==== SUPPLIED PASSAGE ====

That tour reinforced a lesson I've learned in over twenty years of studying and worshipping with Pentecostals: the Pentecostal cult of personality tells us more about who Pentecostals are than it does about the leaders they hold in such high esteem. Why is it that American Pentecostal history is so full of these colorful characters? Pentecostal spirituality can be quite a democratizing experience: ideally, we all can do the miraculous, we all can speak in tongues and interpret them, heal the sick, and cast out demons. Our leaders are our role models, but along the way, they become much more than that. Why? Perhaps because they represent us to a skeptical world that won't credit our spiritual gifts but will be compelled to pay attention to larger-than-life figures such as Sister Aimee. For their boldness, their willingness to step out in front of that cynical audience, to bear the burden of ridicule and disbelief, these stars gain our lifelong allegiance.

====

== WHAT IS BEING ASKED ==
Using the passage on Pentecostal leaders, what are the answers to these?
(a) For how long has the writer been studying and worshipping with Pentecostals?
(b) What kind of experience does the writer say Pentecostal spirituality can be?
(c) What burden do "these stars" bear?

==== DATA RECORDS ====

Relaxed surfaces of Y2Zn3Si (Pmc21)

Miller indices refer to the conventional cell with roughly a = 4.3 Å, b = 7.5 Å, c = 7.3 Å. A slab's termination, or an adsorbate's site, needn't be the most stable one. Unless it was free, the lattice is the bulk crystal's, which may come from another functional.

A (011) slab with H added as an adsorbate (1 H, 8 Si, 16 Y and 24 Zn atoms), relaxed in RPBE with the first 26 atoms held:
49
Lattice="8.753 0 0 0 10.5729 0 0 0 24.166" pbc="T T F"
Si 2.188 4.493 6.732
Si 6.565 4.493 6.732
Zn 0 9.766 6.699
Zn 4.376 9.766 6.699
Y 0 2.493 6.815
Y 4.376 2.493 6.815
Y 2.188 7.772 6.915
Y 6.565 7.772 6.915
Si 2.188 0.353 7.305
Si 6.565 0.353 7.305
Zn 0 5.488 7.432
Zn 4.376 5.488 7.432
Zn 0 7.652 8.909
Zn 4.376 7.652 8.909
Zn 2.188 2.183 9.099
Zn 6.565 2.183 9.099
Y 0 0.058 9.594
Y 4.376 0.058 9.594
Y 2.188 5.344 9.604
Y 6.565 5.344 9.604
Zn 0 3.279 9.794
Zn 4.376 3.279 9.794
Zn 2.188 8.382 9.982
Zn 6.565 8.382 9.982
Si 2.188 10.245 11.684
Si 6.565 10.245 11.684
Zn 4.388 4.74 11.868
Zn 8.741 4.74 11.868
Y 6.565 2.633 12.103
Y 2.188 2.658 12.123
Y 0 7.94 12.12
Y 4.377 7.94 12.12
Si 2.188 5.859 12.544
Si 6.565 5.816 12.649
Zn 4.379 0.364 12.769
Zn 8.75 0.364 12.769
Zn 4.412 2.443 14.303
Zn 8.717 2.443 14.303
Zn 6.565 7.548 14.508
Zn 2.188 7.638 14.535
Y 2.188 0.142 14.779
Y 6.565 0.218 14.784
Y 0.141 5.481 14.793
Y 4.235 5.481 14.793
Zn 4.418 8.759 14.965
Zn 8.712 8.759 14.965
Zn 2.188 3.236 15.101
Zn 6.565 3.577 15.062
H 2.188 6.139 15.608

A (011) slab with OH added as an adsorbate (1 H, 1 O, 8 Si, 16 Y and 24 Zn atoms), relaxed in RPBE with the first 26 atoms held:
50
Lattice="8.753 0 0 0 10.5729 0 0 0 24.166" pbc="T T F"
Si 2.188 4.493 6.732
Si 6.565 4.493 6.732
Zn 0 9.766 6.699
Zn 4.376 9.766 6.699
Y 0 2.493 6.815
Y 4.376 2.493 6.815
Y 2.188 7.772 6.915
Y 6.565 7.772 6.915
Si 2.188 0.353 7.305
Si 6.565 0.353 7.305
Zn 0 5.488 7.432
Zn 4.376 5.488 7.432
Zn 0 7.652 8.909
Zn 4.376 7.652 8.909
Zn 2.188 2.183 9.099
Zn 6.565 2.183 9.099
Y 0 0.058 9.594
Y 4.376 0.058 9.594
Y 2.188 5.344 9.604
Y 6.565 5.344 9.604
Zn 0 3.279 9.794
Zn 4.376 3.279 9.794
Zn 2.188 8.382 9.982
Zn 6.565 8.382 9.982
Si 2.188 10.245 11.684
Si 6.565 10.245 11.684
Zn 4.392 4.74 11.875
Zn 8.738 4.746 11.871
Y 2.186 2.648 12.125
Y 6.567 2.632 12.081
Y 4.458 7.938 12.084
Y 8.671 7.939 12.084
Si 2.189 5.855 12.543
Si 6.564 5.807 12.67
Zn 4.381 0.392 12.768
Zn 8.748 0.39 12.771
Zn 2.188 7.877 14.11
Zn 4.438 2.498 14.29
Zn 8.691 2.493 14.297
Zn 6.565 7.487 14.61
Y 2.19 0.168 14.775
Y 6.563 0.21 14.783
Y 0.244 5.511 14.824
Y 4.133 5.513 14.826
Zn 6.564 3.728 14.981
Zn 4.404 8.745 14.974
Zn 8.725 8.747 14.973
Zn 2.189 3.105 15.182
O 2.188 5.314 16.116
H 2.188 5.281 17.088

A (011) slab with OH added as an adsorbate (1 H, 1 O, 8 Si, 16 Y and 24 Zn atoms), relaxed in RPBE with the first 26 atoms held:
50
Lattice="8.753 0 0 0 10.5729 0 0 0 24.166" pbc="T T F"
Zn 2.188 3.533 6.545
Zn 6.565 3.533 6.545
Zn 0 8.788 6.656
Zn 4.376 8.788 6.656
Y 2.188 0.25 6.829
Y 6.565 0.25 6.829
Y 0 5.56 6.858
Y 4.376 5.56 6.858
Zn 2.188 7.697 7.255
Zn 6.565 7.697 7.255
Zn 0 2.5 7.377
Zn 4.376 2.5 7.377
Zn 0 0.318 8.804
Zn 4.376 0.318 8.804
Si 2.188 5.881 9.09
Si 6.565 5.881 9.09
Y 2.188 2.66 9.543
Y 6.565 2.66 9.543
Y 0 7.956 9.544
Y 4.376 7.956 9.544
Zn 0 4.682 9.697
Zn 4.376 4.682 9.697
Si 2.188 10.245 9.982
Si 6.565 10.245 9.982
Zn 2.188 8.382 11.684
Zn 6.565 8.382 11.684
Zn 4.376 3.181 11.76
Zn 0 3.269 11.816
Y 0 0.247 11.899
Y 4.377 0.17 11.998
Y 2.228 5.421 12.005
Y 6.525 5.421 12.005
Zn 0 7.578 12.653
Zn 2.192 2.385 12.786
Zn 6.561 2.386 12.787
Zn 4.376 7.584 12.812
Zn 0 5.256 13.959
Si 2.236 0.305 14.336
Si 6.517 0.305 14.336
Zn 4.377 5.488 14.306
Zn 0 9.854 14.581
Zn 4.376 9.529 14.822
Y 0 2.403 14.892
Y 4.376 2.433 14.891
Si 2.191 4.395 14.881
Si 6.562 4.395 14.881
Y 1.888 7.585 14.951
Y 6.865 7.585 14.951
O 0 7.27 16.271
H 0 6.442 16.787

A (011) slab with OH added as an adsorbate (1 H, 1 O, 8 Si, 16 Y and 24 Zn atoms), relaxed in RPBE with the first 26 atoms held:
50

====
==== DATA RECORDS ====

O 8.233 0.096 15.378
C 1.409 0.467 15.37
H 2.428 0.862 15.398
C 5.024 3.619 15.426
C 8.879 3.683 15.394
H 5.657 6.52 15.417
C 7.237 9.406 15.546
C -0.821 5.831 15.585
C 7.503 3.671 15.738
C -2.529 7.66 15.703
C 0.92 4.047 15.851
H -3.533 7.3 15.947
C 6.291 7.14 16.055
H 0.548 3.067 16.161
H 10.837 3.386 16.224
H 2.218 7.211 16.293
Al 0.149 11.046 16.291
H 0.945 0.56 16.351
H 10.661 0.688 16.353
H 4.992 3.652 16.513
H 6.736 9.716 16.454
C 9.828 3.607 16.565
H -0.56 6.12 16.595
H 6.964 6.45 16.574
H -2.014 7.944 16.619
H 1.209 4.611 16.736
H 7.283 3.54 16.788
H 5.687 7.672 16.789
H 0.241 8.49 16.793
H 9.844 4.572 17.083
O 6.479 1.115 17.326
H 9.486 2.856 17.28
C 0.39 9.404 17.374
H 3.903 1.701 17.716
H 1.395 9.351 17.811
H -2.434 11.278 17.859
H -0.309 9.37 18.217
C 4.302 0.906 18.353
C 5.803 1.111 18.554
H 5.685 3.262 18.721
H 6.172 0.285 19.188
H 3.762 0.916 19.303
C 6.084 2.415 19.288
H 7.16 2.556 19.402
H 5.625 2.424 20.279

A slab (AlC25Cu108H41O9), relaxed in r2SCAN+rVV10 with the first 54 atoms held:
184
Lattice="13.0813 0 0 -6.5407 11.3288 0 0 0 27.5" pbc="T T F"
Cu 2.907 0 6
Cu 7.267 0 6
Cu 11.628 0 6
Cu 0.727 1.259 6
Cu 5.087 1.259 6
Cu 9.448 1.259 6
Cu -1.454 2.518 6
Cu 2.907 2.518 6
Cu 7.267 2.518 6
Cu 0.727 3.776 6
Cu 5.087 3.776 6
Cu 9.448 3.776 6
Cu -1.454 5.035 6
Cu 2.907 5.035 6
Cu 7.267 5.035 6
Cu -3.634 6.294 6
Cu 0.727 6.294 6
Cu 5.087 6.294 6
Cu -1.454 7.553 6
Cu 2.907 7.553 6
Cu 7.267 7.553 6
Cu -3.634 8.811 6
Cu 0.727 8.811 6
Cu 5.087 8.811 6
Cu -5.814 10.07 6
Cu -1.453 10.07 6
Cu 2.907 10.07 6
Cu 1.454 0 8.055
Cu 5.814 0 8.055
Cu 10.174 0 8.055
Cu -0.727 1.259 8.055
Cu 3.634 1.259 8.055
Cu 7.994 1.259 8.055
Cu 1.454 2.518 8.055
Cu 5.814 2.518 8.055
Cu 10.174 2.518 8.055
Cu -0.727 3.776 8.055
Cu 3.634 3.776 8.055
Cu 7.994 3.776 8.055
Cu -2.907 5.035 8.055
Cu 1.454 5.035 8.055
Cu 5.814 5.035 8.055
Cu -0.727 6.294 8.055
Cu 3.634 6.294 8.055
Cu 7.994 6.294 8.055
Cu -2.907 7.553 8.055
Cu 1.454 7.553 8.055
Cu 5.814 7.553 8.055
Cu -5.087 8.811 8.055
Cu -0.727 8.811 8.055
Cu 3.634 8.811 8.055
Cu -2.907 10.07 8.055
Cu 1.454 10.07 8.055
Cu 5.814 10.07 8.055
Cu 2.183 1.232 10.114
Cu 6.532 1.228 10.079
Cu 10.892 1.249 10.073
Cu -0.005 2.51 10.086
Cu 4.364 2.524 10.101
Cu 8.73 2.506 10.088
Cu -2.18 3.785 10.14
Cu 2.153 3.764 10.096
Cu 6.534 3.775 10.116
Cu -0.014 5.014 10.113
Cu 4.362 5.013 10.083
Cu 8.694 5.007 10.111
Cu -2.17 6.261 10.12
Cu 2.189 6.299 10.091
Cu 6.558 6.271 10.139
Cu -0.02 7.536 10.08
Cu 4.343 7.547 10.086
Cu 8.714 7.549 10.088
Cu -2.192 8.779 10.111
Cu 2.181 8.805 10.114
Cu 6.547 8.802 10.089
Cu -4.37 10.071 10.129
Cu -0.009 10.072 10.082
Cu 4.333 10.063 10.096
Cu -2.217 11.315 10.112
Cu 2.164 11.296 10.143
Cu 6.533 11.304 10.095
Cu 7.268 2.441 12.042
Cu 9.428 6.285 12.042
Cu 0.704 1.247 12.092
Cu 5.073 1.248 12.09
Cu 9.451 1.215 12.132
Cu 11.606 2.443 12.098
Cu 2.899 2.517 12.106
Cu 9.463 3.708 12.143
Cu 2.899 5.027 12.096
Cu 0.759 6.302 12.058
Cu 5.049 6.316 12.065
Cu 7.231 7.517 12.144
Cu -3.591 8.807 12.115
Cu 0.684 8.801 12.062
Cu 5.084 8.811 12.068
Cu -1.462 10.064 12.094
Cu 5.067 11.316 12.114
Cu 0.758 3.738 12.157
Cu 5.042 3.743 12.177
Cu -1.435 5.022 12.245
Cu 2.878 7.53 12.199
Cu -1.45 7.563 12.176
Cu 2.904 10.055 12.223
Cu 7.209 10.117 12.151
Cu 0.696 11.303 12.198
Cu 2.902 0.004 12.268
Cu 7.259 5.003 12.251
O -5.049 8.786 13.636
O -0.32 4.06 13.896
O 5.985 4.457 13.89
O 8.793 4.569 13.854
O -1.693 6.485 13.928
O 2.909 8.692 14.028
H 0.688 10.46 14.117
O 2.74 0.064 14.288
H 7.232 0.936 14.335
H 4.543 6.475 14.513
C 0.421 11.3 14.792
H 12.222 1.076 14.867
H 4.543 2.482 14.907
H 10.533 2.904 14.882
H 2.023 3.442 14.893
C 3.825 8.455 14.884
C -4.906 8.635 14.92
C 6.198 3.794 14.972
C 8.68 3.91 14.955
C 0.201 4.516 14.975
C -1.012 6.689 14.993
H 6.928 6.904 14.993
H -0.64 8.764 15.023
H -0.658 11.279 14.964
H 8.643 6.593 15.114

====
==== DATA RECORDS ====

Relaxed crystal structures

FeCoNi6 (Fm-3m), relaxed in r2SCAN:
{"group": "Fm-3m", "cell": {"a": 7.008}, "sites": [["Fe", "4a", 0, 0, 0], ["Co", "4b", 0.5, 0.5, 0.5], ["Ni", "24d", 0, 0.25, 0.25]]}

====

== FINAL ANSWER ==
(a) Over twenty years.
(b) Quite a democratizing experience.
(c) The burden of ridicule and disbelief.